Then I'm confused...

Back in July he started making unwanted advanced towards me while his wife was not there for the weekend. I was very very direct and blunt and told him to get the fuck off me and our "relationship" shan't be taking that turn. He still kept grabbing me, attempting to kiss me and just touching me in general.

the next weekend he comes right into my screened in porch...INTO MY HOUSE ...thank god my nephew was with me) .

Then I started noticing that every time he passes by in his car that he is staring at my place as he goes by and it just creeps me the fuck out.

Anyway, so it's the next weekend now (end of July) and he "runs" into me again which was totally manufactured by him and he asks me if I'm alone there...:eek: :eek:

last weekend this bastard stops his car in front of my house and yells out to me (my house is about 75 feet from the road too...its not right there) and asks me if I was alone again. (and I was!) :eek: :eek:.
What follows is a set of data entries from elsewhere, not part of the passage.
Approximate values from a learned model for real and hypothetical materials

When the junction between CaHf₀.₅Zr₀.₅O₃ and BaGe₀.₇₅Ti₀.₂₅O₃, pseudomorphic on GdScO₃(001) is calculated with an ML model of a dielectric-dependent hybrid+SOC (remark: this method failed a lab check), the VBO (first layer relative to the second layer) is -0.47 eV.
We ran an ML model of a dielectric-dependent hybrid+SOC on the junction between β-Ga₀.₇₅Al₁.₂₅O₃ and β-Al₁.₅In₀.₂₅Ga₀.₂₅O₃, pseudomorphic on β-Al₀.₅Ga₁.₅O₃(001) (remark: this method failed a lab check) and found that its VBO (first layer relative to the second layer) is 0.06 eV.
When the junction between PbTi₀.₅Sn₀.₅O₃ and Ca₀.₅Ba₀.₅TiO₃, pseudomorphic on SrHfO₃(001) is calculated with an ML model of a dielectric-dependent hybrid+SOC (remark: this method failed a lab check), the VBO (first layer relative to the second layer) is 0.48 eV.
When the junction between β-Ga₀.₇₅Al₁.₂₅O₃ and β-Al₀.₅In₀.₂₅Ga₁.₂₅O₃, pseudomorphic on β-Al₁.₂₅Ga₀.₇₅O₃(2̄01) is calculated with an ML model of a dielectric-dependent hybrid+SOC (remark: this method failed a lab check), the VBO (first layer relative to the second layer) is -0.52 eV.
When the junction between La₀.₅Bi₀.₅Al₀.₇₅Sc₀.₂₅O₃ and Ca₀.₅Ba₀.₅TiO₃, pseudomorphic on SrTiO₃(001) is calculated with an ML model of a dielectric-dependent hybrid+SOC (remark: this method failed a lab check), the VBO (first layer relative to the second layer) is 0.29 eV.
We ran an ML model of a dielectric-dependent hybrid+SOC on the junction between β-Ga₀.₇₅Al₁.₂₅O₃ and β-Ga₁.₂₅Al₀.₇₅O₃, pseudomorphic on β-Al₀.₂₅In₀.₂₅Ga₁.₅O₃(010) (remark: this method failed a lab check) and found that its VBO (first layer relative to the second layer) is -0.09 eV.
We ran an ML model of a dielectric-dependent hybrid+SOC on the junction between SrHfO₃ and Na₀.₅K₀.₅TaO₃, pseudomorphic on BaZr₀.₇₅Sn₀.₂₅O₃(001) (remark: this method failed a lab check) and found that its VBO (first layer relative to the second layer) is -0.55 eV.
When the junction between β-Ga₁.₇₅Al₀.₂₅O₃ and β-Ga₁.₅In₀.₅O₃, pseudomorphic on β-Ga₂O₃(010) is calculated with an ML model of a dielectric-dependent hybrid+SOC (remark: this method failed a lab check), the VBO (first layer relative to the second layer) is -0.02 eV.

Estimates, from a fitted model

# ML-estimated mean atomic volume [Å³]; ML-estimated bulk modulus [gigapascals]; ML-estimated highest zone-centre phonon frequency [cm⁻¹]
Li2MgGeO4 = 10.88 82 774
Zn3(PSe4)2 = 24.3 36.9 463
AgC2O2N2H4I (P2_1/c) = 13.20 13.8 3186
Zn2Ba2SSeO2 = 20.8 61 620
Al4O14Sr5Te (P4/mnc) = 12.94 130 833
Cu2.75Rh0.25Pd0.989C (Pm-3m) = 11.68 163 679
La3Ca3NiGe2 = 29.0 41.9 211
Br8Cd3Ga2 = 31.0 17.0 282
Mo3SeF7 = 14.71 40.9 571
LiYbS2 = 19.59 61 312
Ce3AsPt3 = 23.3 94 186
Co2H12As3N3O12 = 9.75 32.0 2934
K3TiCr9PO44 = 16.84 20.0 1108
Na3Al8 = 20.2 51 347
La3ZnAlSe7 = 25.8 52 350
HgP4H8C7Cl2 = 14.50 10.0 3024
Cs2SrSiO4 = 19.19 52 918
Ca4Zn2Ag3P5 = 20.1 64 312
SnPH4C5InO3 = 13.80 18.6 2879
NdZn0.02Cd0.98Pd = 22.5 76 171
As4Mn3O14Rb2 = 14.82 52 939
SbO = 18.10 37.7 561
La0.75Sr0.25Ir2 (Fd-3m) = 19.02 167 218
FeH6C6S2N4 = 12.86 13.8 3157
Na2Ba2B12O21 = 11.58 40.5 1574
Ba2NdO4 = 18.60 90 520
SnAsFe5 = 13.58 108 299
ZrRu2P2 = 14.41 197 469
KRbS = 34.2 20.4 175
P3Y2Zn = 21.5 76 346
Cs2NiF6 = 19.55 15.6 612
NaY2(CN2)2F3 (C2/c) = 12.93 81 1863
A fitted model's guesses for possibly hypothetical materials:

Y3CuZn2Si3 (Cmcm, orthorhombic), (0 1 0) surface by ML-DFT-LDA → electron work function 3.34 eV
HfH2(101) on V2B3(111) by ML-r2SCAN+rVV10 (remark: this method failed a lab check) → ideal work of separation 3.36 J/m²
amorphous Si74Ti17Al9 oxynitride with 20% N by ML-r2SCAN meta-GGA (remark: a learned potential made the glass) → energy of formation -2.52 eV atom⁻¹
Sc2S3 (Fddd, orthorhombic), H_i by ML-r2SCAN with HSE06 band edges (remark: further charges may be stable) → charge-state transition level (+/0) referenced to the VBM 1.95 eV
ordered MgAs0.5P0.5 (P212121, orthorhombic) by ML-r2SCAN+rVV10 → shear modulus G 31.1 GPa
Cs2Y6Sc9N3O19 (P63, hexagonal), (10-10) surface, from the bulk band edges by ML-r2SCAN meta-GGA → ionization potential (IP) 3.94 eV
Zr15TaO32 (P1, triclinic) by ML-r2SCAN meta-GGA → valence-band hole effective mass 14.1 mₑ
bilayer VOCl2 by ML-r2SCAN+rVV10 (remark: this method failed a lab check) → W_sep 0.215 J/m²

# Machine-learning estimates for known or invented materials (not simulated directly)

We ran ML-RPBE on the (001) surface of NbCu2Zn [P4/mmm] and found that its ΔE_H (RPBE) is -0.2 eV.

We ran ML-G0W0 with spin-orbit coupling on AlSiTe [R-3m] and found that its predicted band gap is 1.8 eV.

When the junction between Ga0.5In0.5As and AlSb0.3125As0.6875 on a (110) Ge substrate is calculated with ML-HSE06+SOC (remark: this method failed a lab check), the valence band offset of the first layer with respect to the second layer is 0.2 eV.

When the junction between In0.125Ga0.875As0.1875Sb0.8125 and Al0.5625Ga0.4375P0.1875Sb0.8125 on a (110) InP substrate is calculated with ML-HSE06+SOC (remark: this method failed a lab check), the conduction band offset of the second layer with respect to the first layer is 0.2 eV.

We ran ML-HSE06 hybrid DFT on C2H14Cl2CuBr10O14 [P-1] and found that its predicted band gap is 3.4 eV.

We ran ML-r2SCAN meta-GGA on the Zr2Ga/InAs(001) metal-semiconductor junction and found that its specific interfacial energy is -0.4 J/m2.

We ran ML-r2SCAN+rVV10 on Sr5PbSe6 [C2/m] (remark: without LO-TO splitting) and found that its highest-frequency Γ mode without LO–TO splitting is 168 cm-1.

We ran ML-r2SCAN+rVV10 and HSE06 on C4H12N6O4S2 [C2/c] and found that its static dielectric constant ε0 is 4.7.

When Li on the Mg site (LiMg) in kieserite (MgSO4·H2O) (at the defect's most favorable μ limit) is calculated with ML-r2SCAN with HSE06 band edges (remark: further charges may be stable), the defect formation enthalpy with the Fermi energy at midgap is -0.8 eV.

When La on Y's site in Y2O3 [Pnma] is calculated with ML-r2SCAN with HSE06 band edges (remark: further charges may be stable), the (0/-) acceptor level above the valence band is 4.5 eV.

When K3LuAs2 [Ibam] is calculated with ML-r2SCAN+rVV10, the conduction-band effective mass is 0.3 m_e.

We ran ML-r2SCAN meta-GGA on a neutral N vacancy in CAl3N4 [Pm] (N-rich) and found that its defect formation energy is 3.2 eV.

We ran ML-DD-r2SCANH with spin-orbit coupling on La2O2(TiO3) [C2/c] and found that its predicted band gap is 6.3 eV.

We ran ML-r2SCAN+rVV10 on CaPt3B [P-6m2] and found that its elastic shear modulus is 58 GPa.

We ran ML-r2SCAN+rVV10 with HSE06 band edges on Sn on the Sb site (SnSb) in SbOF [Pnma] (at the defect's most favorable μ limit) (remark: further charges may be stable) and found that its defect formation enthalpy with the Fermi energy at midgap is 0.8 eV.

We ran ML-r2SCAN meta-GGA on SrTi2O5(10-3) [C2] and found that its γ_surf is 1.0 J/m2.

ScCrCl6 (Fm-3m), (110) surface, from the bulk band edges
functional: ML-r2SCAN+U
ionization potential: 8.26 eV

Li3Mg2PN4 (P-3m1, trigonal)
functional: ML-r2SCAN
modulus of rigidity: 82 GPa

monolayer SnO on In(101)
functional: ML-r2SCAN+rVV10
work per unit area to rigidly separate the interface: 0.37 J m⁻²

a-(ZrO2)0.41(SiO2)0.3(HfO2)0.2(TiO2)0.09
functional: ML-r2SCAN+rVV10
remark: a learned potential made the glass
ΔE_form: -3.41 eV/atom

| Crystal | Space group | Functional | Result |
|---|---|---|---|
| ZnIrRh14 | P4/mmm, No. 123 | ML-DFT (r2SCAN) | solar absorptivity of the opaque material 17.6 % |
| Sn4AgCs3 | Pmmn, No. 59 | ML-r²SCAN+rVV10 | estimated min. direct gap (incl. SOC) 0.96 eV |
| Zn3B7O13Cl | R3c | ML-r²SCAN shifted to the HSE06 gap | Abbe number 76 |
| Y11Si13Pd2Pt12 | Pc | ML-DFT (r2SCAN) | interband contribution to ε_2 at 1.25 eV 18.3 |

- CaIn/amorphous ZrO2 gate stack: ML-DFT (r2SCAN) (remark: a learned potential made the glass) rigid work of separation 2.73 J m⁻²
- crystalline PtNbN2/amorphous HfO2 gate stack: ML-DFT (r2SCAN) (remark: a learned potential made the glass) rigid work of separation 2.06 J m⁻²
- CrHf/amorphous HfO2 gate stack: ML-DFT (r2SCAN) (remark: a learned potential made the glass) rigid work of separation 3.68 J m⁻²
- largely disordered SrTa/amorphous ZrO2 gate stack, with 4.5 interfacial O atoms per nm²: ML-DFT (r2SCAN) (remark: a learned potential made the glass) rigid work of separation 3.58 J m⁻²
At the ML-DFT-r2SCAN level, the (010) YNb$_{3}$ surface (Immm, No. 71) shows a workfunction of 3.9 eV.

At the ML-DFT-r2SCAN level, the (312) BiCrMg$_{2}$ surface (P4/mmm, No. 123) shows a workfunction of 3.8 eV.

According to ML-DFT-r2SCAN, the (010) surface of Sc6Fe15BC19 (Fmmm) has a workfunction of 3.7 eV.

According to ML-DFT-r2SCAN, the (311) Zr$_{2}$Ni$_{3}$Ge$_{4}$ surface (Cmce, No. 64) has a workfunction of 4.4 eV.

According to ML-DFT-r2SCAN, the (100) surface of Sc4AsS3 (Pm-3m) has a workfunction of 3.0 eV.

According to ML-DFT-r2SCAN, the (100) YbGa surface (Pm$\bar{3}$m, No. 221) has a workfunction of 3.9 eV.

At the ML-r2SCAN+rVV10 level, the (100) Ti$_{2}$BiO surface (P2$_{1}$/m, No. 11) shows a workfunction of 4.0 eV.

According to ML-DFT-r2SCAN, the (118) surface of Sc4Mg3 (I4/mmm) has a workfunction of 3.5 eV.

According to ML-r2SCAN+rVV10, the (20$\bar{2}$1) CaZn$_{5}$ surface (P6/mmm, No. 191) has a workfunction of 3.8 eV.

According to ML-DFT-PBEsol, the (112) surface of HfTa2Sn2Mo6Pd9 (Immm) has a workfunction of 4.6 eV.

At the ML-DFT-r2SCAN level, the (10$\bar{2}$) MnAl$_{3}$Ge surface (P1, No. 1) shows a workfunction of 4.2 eV.

According to ML-DFT-r2SCAN, the (001) ZrAl$_{4}$Ga surface (I4$_{1}$/amd, No. 141) has a workfunction of 4.2 eV.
Machine-learning estimates (not calculations)

We ran ML-DFT (r2SCAN) on the Ir2P/ZnTe(001) contact and found that its interface energy is 1.04 J m-2.
When amorphous FeHfW (atomic ratio Fe:Hf:W = 66:28:6) is calculated with ML-DFT (r2SCAN) (remark: a learned potential made the glass), the formation energy E_f is 0.07 eV/atom.
We ran ML-hybrid DFT (HSE06) on NbSn2Bi [Fmmm] and found that its estimated E_gap is 0.00 eV.
We ran ML-hybrid DFT (HSE06) on the (11-23) surface plane of lead titanium oxide PbTiO3 [R-3] (from the bulk band edges) and found that its E_vac − E_VBM is 5.76 eV.
When amorphous Ti22.3Zr11O66.7 is calculated with ML-r2SCAN+rVV10 (remark: a learned potential made the glass), the ρ is 4.50 g/cm3.
We ran ML-DFT (r2SCAN) on Sr4MgAu intermetallic [P21/m] and found that its ωp is 2.25 eV.
When BiScSiO5 [P21/c] is calculated with ML-DFT (r2SCAN), the electronic dielectric constant is 4.15.
We ran ML-DFT (r2SCAN) on Zr2Ni3CuGa2 intermetallic [P3m1] and found that its formation energy is -0.54 eV/atom.
We ran ML-DFT (r2SCAN) on the tantalum niobium indium oxide TaNb2In3O12 [C2/c] (at a temperature of 300 K) and found that its phonon thermal conductivity of the isotopically pure crystal is 2.94 W/(m K).
When the La4Rh3/AlN(0001) contact is calculated with ML-r2SCAN with HSE06 band edges (remark: this method failed a lab check), the electron barrier height is 2.40 eV.
When the rubidium gadolinium sulfide RbGdS2 [R-3m] is calculated with ML-r2SCAN+rVV10, the effective mass of electrons is 0.62 m_0.
When ordered Cu2Cd0.5Zn0.5P8 [P-1] is calculated with ML-r2SCAN+rVV10, the bulk elastic modulus is 83 GPa.
We ran ML-DFT (r2SCAN) on InMo5Al2 intermetallic [P-4m2] and found that its bulk elastic modulus is 203 GPa.
We ran ML-hybrid DFT (HSE06) on K2PuF5 [Pnma] and found that its estimated E_gap is 3.67 eV.
We ran ML-DFT (r2SCAN) on the (100) surface of BiInS2 [P21/m] and found that its surface energy per unit area is 0.27 J m-2.
We ran ML-DFT (r2SCAN) on the (110) surface plane of MgAg3Mo4Pd16 intermetallic [F-43m] and found that its surface energy per unit area is 1.68 J m-2.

Estimates, from a fitted model

ML-estimated highest zone-center phonon frequency [cm⁻¹]
SrAs2 | 232
Co7Te6Cl2O18 | 763
Ca3SiCN4 | 1611
In0.15Ga0.85As | 269
TeS | 316
CaGa2Cu3O7 | 744
EuCaSi2 | 354
RbC | 1822
EuGe2As2 | 242
Li3TaO8 | 884
cubic CdCr2Te4 (Fd-3m) | 242
Ba2Mg2B12O22 | 1539
Cs2Hf0.99Re0.01Cl6 | 320
Ba0.17Mg0.83FeO2.62 | 712
CdWCu2O6 | 867
Rb2RuO3 | 703
Dy2MnNiO6 | 646
Rb2La2Ti2.25Zr0.75O10 | 842
Li3TbSb2Se2S4 | 357
AlAs0.76Sb0.24 | 377
LaTbSe3 | 212
CoAgI4 | 197
InP0.6Sb0.4 | 315
B4Cu3O11Sr2 | 1414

What part of him continuing to make advances after being explicitly told not to, touching you and trying to kiss you against your will, entering your home without your permission, and constantly staring at you and asking if you're alone doesn't strike you as stalking and the actions of a potential rapist?

If the events described above are accurate, you seriously need to stop minimizing his behavior. Clearly it "creeped you the fuck out," so why are you backing off from your initial impression when people are universally telling you that it's a dangerous situation?